WHAT TO DO: Once the line with "22. Al3 C3 In1" is found in the data, output it and each following line exactly, up to and including the line with "25. Se1 Te1", and nothing before or after.

[Saved entries]
------------

1. Mg1 O2 Zn1 (space group P3m1), (11-20)-oriented surface, thickness t = 9.8 Å: PBEsol ⟨d<sub>NN</sub>⟩ 1.928 Å, film thickness t from the outermost nuclear positions 8.237 Å, min. internuclear distance 1.868 Å
2. O2 Si1 (space group Cc), (010)-oriented surface, thickness t = 4.4 Å: LDA (remark: doubtful: it includes the strain energy of another functional's geometry) surface energy per unit area 0.75 J/m2 [lab value: O2 Si1 (amorphous): mean surface energy = 0.259 J/m² (296 K, surface in air, HF solution calorimetry)]
3. fcc Ru, neutral interstitial N atom, calculated in a cell of 27 atoms: PBEsol electronic density of states near the Fermi level (within about 0.4 eV) 0.956 states/eV per atom
4. B3 AlP, neutral Al-site vacancy, 32-atom cell, P-rich growth conditions: PBE energy of formation 3.89 eV
5. Hf1 O4 Sn1 (space group P2<sub>1</sub>/c), (001)-oriented surface, thickness t = 5.3 Å: PBE0@PBE calculated band-gap energy 5.00 eV
6. As1 Au1 K5 P1 (space group P6<sub>3</sub>mc), neutral Au-site vacancy, calculated in a cell of 32 atoms: LDA average outward movement of the atoms coordinating the defect site -0.210 Å, largest displacement of a host atom 0.211 Å
7. Hf1 O4 Ti1 (space group P2<sub>1</sub>/m), P incorporated on the O sublattice (next to 1 Ti), 1 out of 32: PBEsol net spin magnetization integrated over the cell 1 μB, largest single-site spin moment (m<sub>max</sub>) 0.126 μB
8. Pb3 Se4 Sn1 (space group Pm-3m): MACE-MPA-0 (machine-learned potential) ΔE<sub>f</sub> -0.54 eV/atom
9. matlockite-type BaFCl, Te incorporated on the Cl sublattice, 1 out of 8: r²SCAN net spin magnetization integrated over the cell 1.002 μB, largest single-site spin moment (m<sub>max</sub>) 0.455 μB
10. ReNCl4 (space group I4), neutral O interstitial, 24-atom cell: HSE06 calculated maximum bandgap in the neighbourhood of the Fermi energy 1.550 eV, calculated energy of the lowest unoccupied state relative to the highest occupied state 1.550 eV
11. hcp Re (space group P63/mmc): PBE a 2.774 Å, c 4.481 Å [lab value: a = 2.76, c = 4.46 Å (hexagonal)]
12. Ga1 In1 O6 Sc2 (space group Cm): PBE hole conductivity effective mass (directional harmonic mean) 3.269 m_e
13. Al1 Au1 (space group P2<sub>1</sub>/m), (100)-oriented surface, thickness t = 19.1 Å: PBE electronic density of states near the Fermi level (within about 0.2 eV) 0.273 states/eV per atom
14. CsPbI2Cl (space group P4/mmm): r²SCAN hole conductivity effective mass (directional harmonic mean) 0.171 m_e
15. N5 Nb1 Ti4 (space group C2/m), neutral interstitial B atom, 30-atom simulation cell, with respect to the elemental phases: LDA (remark: doubtful: it includes the strain energy of another functional's geometry) energy of formation 3.52 eV
16. In2AlAs3 (space group I-4m2), neutral As vacancy (next to 2 Al and 2 In), 30-atom cell, from the pure elements: PBE energy of formation 2.96 eV
17. Bi3Fe2NiS8 (space group R3m): PET-OMat-S (machine-learned potential) ΔE<sub>f</sub> -0.19 eV/atom
18. Al1 Ga2 N3 (space group P-3m1), (10-10)-oriented surface, thickness t = 7.7 Å: PET-OMAD-S (machine-learned potential) surface energy per unit area 3.09 J/m2
19. NaTl-type LiGa, neutral Li-site vacancy, 32-atom cell, Li-rich growth conditions: rev-vdW-DF2 (remark: doubtful: it includes the strain energy of another functional's geometry) energy of formation -0.29 eV
20. Br1 Ge2 P1 (space group Pmn2<sub>1</sub>): LDA (remark: without LO-TO splitting) highest-frequency Γ mode without LO–TO splitting 371 cm^-1
21. Si3 Sn2 (space group C2/m), P incorporated on the Sn sublattice (next to 1 Si and 3 Sn), 1 out of 12: PBEsol electronic density of states near the Fermi level (within about 0.4 eV) 0.166 states/eV per atom
22. Al3 C3 In1 (space group P-6m2): r²SCAN ΔE<sub>f</sub> 0.18 eV/atom
23. SbVS4 (space group P-6m2), Pb substituting for Sb, 1 in 4: PBE+D3(BJ) a 3.389 Å, c 11.39 Å, ⟨d⟩ from the doped site to its 6 NNs 2.673 Å, ΔV<sub>atom</sub>/V<sub>atom</sub> -2.047 %
24. orthorhombic PtGe, (010)-oriented surface, thickness t = 9.2 Å: PBEsol surface energy per unit area 1.42 J/m2
25. Se1 Te1 W1 (space group P6<sub>3</sub>mc), ultrathin sheet, 3L: PBE (remark: doubtful) CBM depth below vacuum 5.01 eV
26. open-framework Si (Si24): PBE+D2 volume 21.4 Å³ per atom [lab value: Si (Fd-3m): volume = 20.02 Å³/atom (diffraction)]
27. B2 In1 P3 (space group Imm2), (100)-oriented surface, thickness t = 6.8 Å: LDA (remark: doubtful: it includes the strain energy of another functional's geometry) surface energy per unit area 1.11 J/m2
28. cubic Laves phase NbCr<sub>2</sub>, neutral Nb-site vacancy, 24-atom cell, Cr-rich growth conditions: PBEsol energy of formation 4.22 eV
29. Ge4H, sheet: r²SCAN CBM depth below vacuum 4.15 eV
30. orthorhombic ZnSiN<sub>2</sub>, (100)-oriented surface, thickness t = 10.5 Å: PBE VBM depth below vacuum 5.63 eV
31. Bi1 O3 Ru1 (space group R3c): PBEsol (remark: doubtful: it includes the strain energy of another functional's geometry) ΔE<sub>f</sub> -0.98 eV/atom
32. In4 P1 Sb3 (space group P-43m): LDA (remark: doubtful) Hill shear modulus 19.26 GPa, Young's modulus E in the Hill approximation 51.30 GPa, single-crystal elastic constant C11 69.08 GPa, single-crystal elastic constant C12 41.76 GPa, single-crystal elastic constant C44 24.24 GPa, highest Gamma-point phonon wavenumber of the calculated cell 280.1 cm^-1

------------

EXERCISE ANSWER:
22. Al3 C3 In1 (space group P-6m2): r²SCAN ΔE<sub>f</sub> 0.18 eV/atom
23. SbVS4 (space group P-6m2), Pb substituting for Sb, 1 in 4: PBE+D3(BJ) a 3.389 Å, c 11.39 Å, ⟨d⟩ from the doped site to its 6 NNs 2.673 Å, ΔV<sub>atom</sub>/V<sub>atom</sub> -2.047 %
24. orthorhombic PtGe, (010)-oriented surface, thickness t = 9.2 Å: PBEsol surface energy per unit area 1.42 J/m2
25. Se1 Te1 W1 (space group P6<sub>3</sub>mc), ultrathin sheet, 3L: PBE (remark: doubtful) CBM depth below vacuum 5.01 eV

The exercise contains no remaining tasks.